→ **What you will do**
(a) Check each statement against the disk_create email below and reply yes or no, quoting the exact words that decide it: (i) the Content-Type header sets the charset to US-ASCII; (ii) the X-Mailman-Version header gives version 2.1.5; (iii) according to Sam's quoted message, disk_create takes three cdevsw types.
(b) Answer these from the disk_create email below, marking the answers the same way.
(i) Which IP address is shown in brackets for mx1.freebsd.org?
(ii) What value does the Precedence header have?
(iii) Which file path comes directly before ":/^disk_create/" in Sam's quoted message?

START Source text

From owner-freebsd-arch@FreeBSD.ORG  Wed Sep  1 19:46:38 2004
Return-Path: <owner-freebsd-arch@FreeBSD.ORG>
Delivered-To: freebsd-arch@freebsd.org
Received: from mx1.FreeBSD.org (mx1.freebsd.org [216.136.204.125])
	by hub.freebsd.org (Postfix) with ESMTP id 21D8116A4CE
	for <freebsd-arch@freebsd.org>; Wed,  1 Sep 2004 19:46:38 +0000 (GMT)
Received: from athena.softcardsystems.com (mail.softcardsystems.com
	[12.34.136.114])
	by mx1.FreeBSD.org (Postfix) with ESMTP id 95F0143D1F
	for <freebsd-arch@freebsd.org>; Wed,  1 Sep 2004 19:46:37 +0000 (GMT)
	(envelope-from sah@softcardsystems.com)
Received: from athena (athena [12.34.136.114])i81KkSRE002447;
	Wed, 1 Sep 2004 15:46:31 -0500
Date: Wed, 1 Sep 2004 15:46:28 -0500 (EST)
From: Sam <sah@softcardsystems.com>
X-X-Sender: sah@athena
To: Scott Long <scottl@samsco.org>
In-Reply-To: <413617A4.1030202@samsco.org>
Message-ID: <Pine.LNX.4.60.0409011502420.1792@athena>
References: <Pine.LNX.4.60.0409011215400.13505@athena>
	<413617A4.1030202@samsco.org>
MIME-Version: 1.0
Content-Type: TEXT/PLAIN; charset=US-ASCII; format=flowed
cc: freebsd-arch@freebsd.org
Subject: Re: disk_create and cdevsw_add
X-BeenThere: freebsd-arch@freebsd.org
X-Mailman-Version: 2.1.1
Precedence: list
List-Id: Discussion related to FreeBSD architecture
	<freebsd-arch.freebsd.org>
List-Unsubscribe: <http://lists.freebsd.org/mailman/listinfo/freebsd-arch>,
	<mailto:freebsd-arch-request@freebsd.org?subject=unsubscribe>
List-Archive: <http://lists.freebsd.org/pipermail/freebsd-arch>
List-Post: <mailto:freebsd-arch@freebsd.org>
List-Help: <mailto:freebsd-arch-request@freebsd.org?subject=help>
List-Subscribe: <http://lists.freebsd.org/mailman/listinfo/freebsd-arch>,
	<mailto:freebsd-arch-request@freebsd.org?subject=subscribe>
X-List-Received-Date: Wed, 01 Sep 2004 19:46:38 -0000


On Wed, 1 Sep 2004, Scott Long wrote:

> Sam wrote:
>> 'lo again,
>> 
>> kern/subr_disk.c:/^disk_create/ takes
>> two cdevsw types, and I only vaguely
>> understand why.  Can someone explain it to me?

END Source text
START Supplied material

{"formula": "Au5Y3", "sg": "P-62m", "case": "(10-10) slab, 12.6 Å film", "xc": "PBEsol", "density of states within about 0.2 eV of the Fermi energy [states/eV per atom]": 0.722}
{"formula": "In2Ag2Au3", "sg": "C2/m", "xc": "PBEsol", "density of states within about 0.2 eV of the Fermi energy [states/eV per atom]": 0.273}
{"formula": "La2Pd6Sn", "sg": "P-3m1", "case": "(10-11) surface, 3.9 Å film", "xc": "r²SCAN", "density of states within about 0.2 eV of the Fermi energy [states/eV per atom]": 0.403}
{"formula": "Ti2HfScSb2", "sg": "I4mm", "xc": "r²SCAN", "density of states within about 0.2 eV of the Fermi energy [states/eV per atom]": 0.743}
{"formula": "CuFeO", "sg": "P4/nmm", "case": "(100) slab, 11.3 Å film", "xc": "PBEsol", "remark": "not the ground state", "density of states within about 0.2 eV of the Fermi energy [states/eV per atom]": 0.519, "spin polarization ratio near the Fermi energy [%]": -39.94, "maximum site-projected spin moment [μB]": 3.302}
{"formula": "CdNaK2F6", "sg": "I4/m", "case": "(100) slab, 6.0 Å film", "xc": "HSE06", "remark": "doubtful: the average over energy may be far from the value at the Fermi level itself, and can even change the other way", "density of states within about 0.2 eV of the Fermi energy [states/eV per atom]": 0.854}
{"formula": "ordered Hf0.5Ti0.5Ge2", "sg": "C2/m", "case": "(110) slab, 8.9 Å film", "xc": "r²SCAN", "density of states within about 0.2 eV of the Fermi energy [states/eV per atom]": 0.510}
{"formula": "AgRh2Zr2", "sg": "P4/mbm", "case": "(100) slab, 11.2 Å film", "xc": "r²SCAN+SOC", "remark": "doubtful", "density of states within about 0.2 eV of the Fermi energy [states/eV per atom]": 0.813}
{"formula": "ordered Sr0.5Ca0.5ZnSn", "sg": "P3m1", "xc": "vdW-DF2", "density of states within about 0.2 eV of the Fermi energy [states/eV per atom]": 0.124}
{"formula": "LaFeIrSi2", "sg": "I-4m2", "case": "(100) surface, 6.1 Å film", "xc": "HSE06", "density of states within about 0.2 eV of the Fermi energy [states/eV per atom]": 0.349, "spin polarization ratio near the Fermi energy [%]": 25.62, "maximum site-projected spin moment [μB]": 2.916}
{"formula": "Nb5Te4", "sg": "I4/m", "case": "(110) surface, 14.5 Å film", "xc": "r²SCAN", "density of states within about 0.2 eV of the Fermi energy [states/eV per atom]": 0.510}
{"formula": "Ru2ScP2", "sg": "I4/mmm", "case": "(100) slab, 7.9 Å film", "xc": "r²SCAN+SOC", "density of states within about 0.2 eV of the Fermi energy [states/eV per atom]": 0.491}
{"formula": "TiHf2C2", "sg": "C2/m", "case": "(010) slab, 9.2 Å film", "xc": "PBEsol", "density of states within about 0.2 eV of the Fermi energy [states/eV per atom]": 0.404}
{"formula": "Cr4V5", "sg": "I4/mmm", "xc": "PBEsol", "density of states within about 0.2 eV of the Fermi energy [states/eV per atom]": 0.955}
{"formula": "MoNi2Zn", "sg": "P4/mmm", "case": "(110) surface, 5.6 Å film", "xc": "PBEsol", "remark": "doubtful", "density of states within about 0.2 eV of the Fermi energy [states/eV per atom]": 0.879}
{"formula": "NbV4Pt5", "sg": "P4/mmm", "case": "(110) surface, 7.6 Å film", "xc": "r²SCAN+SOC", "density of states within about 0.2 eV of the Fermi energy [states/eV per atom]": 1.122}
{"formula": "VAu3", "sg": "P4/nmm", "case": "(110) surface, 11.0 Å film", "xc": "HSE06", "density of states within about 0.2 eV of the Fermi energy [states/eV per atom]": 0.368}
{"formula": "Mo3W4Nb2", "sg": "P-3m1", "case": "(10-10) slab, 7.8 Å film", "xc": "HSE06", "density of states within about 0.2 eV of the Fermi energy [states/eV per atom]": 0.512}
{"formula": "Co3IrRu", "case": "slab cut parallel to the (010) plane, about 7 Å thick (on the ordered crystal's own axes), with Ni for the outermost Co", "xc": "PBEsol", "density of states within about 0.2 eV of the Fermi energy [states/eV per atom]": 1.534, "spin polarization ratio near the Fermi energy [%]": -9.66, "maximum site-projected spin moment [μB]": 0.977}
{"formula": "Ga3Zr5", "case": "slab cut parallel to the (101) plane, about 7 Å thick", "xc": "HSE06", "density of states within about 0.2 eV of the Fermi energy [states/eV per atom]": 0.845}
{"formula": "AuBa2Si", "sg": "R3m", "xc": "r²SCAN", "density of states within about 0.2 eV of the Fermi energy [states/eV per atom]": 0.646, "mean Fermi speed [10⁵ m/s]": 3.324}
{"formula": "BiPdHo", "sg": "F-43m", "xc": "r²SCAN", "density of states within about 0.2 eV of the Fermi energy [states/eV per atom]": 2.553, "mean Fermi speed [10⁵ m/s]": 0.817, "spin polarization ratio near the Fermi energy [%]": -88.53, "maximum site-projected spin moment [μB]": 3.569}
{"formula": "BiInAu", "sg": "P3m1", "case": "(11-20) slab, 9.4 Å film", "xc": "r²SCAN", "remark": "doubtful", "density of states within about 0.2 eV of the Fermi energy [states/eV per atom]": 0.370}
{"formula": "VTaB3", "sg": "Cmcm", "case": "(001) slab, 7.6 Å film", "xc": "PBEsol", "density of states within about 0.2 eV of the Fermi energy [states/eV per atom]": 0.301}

END Supplied material
START Supplied material

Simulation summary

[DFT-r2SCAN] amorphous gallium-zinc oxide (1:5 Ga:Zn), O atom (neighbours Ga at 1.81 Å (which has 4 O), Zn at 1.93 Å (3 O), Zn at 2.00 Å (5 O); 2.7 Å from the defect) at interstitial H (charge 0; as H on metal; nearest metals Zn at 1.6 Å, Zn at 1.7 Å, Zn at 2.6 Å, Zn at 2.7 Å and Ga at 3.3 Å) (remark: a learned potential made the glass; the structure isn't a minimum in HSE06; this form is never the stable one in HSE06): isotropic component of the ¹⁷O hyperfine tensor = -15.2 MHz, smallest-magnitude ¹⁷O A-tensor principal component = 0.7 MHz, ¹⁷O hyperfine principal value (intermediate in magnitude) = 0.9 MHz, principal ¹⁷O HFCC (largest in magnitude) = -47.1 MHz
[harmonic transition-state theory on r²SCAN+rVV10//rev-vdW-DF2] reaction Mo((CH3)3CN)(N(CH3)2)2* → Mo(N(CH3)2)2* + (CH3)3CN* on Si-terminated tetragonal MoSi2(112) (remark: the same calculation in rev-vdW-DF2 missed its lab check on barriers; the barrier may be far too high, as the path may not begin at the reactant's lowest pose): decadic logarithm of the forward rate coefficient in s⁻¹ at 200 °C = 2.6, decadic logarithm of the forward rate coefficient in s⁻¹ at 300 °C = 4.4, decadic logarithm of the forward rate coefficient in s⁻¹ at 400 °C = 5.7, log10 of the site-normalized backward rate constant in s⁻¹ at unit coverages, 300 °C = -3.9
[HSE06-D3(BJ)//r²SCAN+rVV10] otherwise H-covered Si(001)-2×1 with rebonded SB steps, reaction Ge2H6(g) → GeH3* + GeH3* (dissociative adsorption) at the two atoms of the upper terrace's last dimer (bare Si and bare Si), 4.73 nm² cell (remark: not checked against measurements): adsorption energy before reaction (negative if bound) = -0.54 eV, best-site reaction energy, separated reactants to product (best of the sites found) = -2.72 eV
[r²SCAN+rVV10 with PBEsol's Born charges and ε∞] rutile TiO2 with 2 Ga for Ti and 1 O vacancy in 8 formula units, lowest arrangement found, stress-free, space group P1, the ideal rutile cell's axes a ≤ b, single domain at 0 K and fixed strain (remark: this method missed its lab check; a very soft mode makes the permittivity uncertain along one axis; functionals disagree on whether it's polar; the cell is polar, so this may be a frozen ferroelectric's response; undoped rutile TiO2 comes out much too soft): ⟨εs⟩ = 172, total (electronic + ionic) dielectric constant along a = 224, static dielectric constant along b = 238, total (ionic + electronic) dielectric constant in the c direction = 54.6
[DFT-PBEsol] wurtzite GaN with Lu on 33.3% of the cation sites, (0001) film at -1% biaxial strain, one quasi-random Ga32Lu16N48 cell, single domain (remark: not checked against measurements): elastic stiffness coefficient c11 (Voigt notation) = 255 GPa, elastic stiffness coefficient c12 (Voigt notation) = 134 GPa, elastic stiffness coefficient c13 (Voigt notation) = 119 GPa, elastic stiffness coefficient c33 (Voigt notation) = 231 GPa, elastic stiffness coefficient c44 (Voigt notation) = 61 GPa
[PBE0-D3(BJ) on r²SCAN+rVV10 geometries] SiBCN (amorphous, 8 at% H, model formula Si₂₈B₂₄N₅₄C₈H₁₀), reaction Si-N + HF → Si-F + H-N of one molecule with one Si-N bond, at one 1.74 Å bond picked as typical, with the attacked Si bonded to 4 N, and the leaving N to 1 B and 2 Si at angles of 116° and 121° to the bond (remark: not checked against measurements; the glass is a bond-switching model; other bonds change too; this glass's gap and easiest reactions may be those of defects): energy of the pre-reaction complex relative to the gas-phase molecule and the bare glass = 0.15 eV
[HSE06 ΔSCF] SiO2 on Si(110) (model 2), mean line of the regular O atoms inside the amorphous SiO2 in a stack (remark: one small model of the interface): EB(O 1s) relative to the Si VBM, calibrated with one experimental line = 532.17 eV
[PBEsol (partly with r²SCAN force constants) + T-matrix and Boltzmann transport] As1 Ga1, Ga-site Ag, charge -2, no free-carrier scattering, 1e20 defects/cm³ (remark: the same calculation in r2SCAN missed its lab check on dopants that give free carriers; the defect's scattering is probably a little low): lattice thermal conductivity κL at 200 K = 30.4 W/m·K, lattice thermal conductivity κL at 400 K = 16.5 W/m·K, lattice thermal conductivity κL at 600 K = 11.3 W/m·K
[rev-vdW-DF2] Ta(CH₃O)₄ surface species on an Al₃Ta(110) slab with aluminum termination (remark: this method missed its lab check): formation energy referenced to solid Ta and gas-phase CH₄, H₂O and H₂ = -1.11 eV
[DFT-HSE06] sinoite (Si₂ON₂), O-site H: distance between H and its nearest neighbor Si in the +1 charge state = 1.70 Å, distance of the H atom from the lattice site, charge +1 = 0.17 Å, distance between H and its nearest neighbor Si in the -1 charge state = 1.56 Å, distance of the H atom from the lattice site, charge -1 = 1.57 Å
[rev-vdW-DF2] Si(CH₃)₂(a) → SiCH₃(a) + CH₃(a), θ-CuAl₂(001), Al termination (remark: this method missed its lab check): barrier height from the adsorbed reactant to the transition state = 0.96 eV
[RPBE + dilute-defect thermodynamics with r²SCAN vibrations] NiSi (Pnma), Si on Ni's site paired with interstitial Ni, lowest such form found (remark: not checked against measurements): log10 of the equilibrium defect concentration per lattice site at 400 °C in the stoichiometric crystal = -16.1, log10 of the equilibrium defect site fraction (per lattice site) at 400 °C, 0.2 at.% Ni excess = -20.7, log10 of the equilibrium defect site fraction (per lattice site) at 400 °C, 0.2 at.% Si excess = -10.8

END Supplied material
START Supplied material

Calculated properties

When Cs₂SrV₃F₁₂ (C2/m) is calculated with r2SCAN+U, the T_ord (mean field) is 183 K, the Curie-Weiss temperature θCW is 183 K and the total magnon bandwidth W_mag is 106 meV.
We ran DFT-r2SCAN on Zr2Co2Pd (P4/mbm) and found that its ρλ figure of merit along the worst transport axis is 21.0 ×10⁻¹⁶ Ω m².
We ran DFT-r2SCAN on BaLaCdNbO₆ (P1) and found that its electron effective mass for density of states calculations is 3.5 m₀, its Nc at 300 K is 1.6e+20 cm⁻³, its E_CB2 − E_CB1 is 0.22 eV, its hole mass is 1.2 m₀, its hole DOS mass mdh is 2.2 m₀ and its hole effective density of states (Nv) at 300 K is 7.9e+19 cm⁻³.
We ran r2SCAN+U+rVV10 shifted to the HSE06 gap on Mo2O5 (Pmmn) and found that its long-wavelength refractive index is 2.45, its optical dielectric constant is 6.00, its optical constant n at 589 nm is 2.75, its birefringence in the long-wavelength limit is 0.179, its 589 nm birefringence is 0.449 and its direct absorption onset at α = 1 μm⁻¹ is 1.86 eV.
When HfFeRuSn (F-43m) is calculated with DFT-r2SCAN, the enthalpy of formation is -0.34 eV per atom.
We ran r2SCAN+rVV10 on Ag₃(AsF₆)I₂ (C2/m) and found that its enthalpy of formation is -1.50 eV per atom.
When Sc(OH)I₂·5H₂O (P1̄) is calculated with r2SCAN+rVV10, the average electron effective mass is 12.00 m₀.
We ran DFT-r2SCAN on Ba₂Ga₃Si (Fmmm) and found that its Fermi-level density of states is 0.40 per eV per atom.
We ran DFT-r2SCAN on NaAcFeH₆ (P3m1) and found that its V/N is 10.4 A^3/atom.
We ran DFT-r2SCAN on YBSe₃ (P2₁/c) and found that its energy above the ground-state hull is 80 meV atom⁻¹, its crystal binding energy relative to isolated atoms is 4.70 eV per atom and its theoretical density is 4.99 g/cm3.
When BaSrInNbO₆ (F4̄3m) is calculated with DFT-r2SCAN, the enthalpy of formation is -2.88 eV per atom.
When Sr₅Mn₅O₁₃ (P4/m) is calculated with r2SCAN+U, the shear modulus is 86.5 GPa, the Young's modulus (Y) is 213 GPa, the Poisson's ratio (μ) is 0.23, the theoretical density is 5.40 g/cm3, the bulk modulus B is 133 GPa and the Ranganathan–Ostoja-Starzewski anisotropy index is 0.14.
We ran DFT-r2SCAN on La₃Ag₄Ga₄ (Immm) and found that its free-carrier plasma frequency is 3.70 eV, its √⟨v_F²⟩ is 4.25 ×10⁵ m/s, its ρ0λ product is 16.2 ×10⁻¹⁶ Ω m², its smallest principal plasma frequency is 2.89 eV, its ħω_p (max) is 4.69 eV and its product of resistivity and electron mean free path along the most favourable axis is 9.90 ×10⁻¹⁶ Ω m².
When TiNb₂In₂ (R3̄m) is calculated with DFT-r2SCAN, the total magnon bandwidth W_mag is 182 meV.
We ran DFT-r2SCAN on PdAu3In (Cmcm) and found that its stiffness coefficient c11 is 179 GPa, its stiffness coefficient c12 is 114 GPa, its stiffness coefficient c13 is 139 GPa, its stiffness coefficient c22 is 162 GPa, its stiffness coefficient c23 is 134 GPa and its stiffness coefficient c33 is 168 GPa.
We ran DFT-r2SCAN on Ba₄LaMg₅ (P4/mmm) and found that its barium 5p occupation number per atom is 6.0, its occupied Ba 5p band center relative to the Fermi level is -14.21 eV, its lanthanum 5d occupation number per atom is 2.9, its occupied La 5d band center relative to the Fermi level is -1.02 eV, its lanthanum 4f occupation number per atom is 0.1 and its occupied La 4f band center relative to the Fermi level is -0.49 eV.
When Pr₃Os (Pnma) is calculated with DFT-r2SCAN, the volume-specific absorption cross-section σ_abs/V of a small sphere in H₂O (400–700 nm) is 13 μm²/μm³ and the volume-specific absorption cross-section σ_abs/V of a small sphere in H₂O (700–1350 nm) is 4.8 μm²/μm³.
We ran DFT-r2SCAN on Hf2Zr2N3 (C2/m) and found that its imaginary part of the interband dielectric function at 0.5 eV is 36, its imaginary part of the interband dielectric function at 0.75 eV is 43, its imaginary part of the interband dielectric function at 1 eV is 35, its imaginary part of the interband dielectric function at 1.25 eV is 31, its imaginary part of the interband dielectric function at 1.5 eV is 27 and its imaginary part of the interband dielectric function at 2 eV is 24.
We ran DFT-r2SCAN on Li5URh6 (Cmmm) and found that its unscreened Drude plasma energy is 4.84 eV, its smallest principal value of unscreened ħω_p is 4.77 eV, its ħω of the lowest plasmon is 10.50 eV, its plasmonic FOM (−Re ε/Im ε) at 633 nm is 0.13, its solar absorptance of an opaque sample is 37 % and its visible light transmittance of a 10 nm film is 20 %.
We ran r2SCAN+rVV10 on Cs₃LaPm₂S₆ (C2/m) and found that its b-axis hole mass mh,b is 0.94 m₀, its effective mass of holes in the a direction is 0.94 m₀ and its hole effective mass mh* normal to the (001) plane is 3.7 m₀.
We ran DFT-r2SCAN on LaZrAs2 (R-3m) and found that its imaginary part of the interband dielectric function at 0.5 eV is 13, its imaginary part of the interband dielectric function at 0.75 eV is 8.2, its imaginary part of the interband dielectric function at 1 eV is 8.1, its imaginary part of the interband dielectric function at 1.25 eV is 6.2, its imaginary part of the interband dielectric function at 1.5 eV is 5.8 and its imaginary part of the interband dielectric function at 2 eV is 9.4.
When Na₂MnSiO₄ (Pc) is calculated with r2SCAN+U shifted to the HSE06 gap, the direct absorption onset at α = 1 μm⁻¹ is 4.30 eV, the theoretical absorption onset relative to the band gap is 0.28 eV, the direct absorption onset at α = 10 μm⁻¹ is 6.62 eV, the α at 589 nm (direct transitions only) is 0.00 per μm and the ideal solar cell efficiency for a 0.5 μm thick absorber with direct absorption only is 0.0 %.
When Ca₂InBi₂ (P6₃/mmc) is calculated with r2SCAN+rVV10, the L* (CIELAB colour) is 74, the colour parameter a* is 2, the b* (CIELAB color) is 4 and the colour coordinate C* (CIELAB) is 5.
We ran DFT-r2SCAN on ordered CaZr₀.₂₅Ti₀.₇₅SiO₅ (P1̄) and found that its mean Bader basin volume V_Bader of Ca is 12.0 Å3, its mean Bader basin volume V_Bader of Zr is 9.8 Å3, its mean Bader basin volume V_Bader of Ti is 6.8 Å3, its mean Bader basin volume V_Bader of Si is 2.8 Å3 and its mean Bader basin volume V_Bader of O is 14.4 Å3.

END Supplied material

→ **Answer list**
(a)
(i) Yes: "charset=US-ASCII"
(ii) No: "X-Mailman-Version: 2.1.1"
(iii) No: "two cdevsw types"

(b)
(i) 216.136.204.125
(ii) list
(iii) kern/subr_disk.c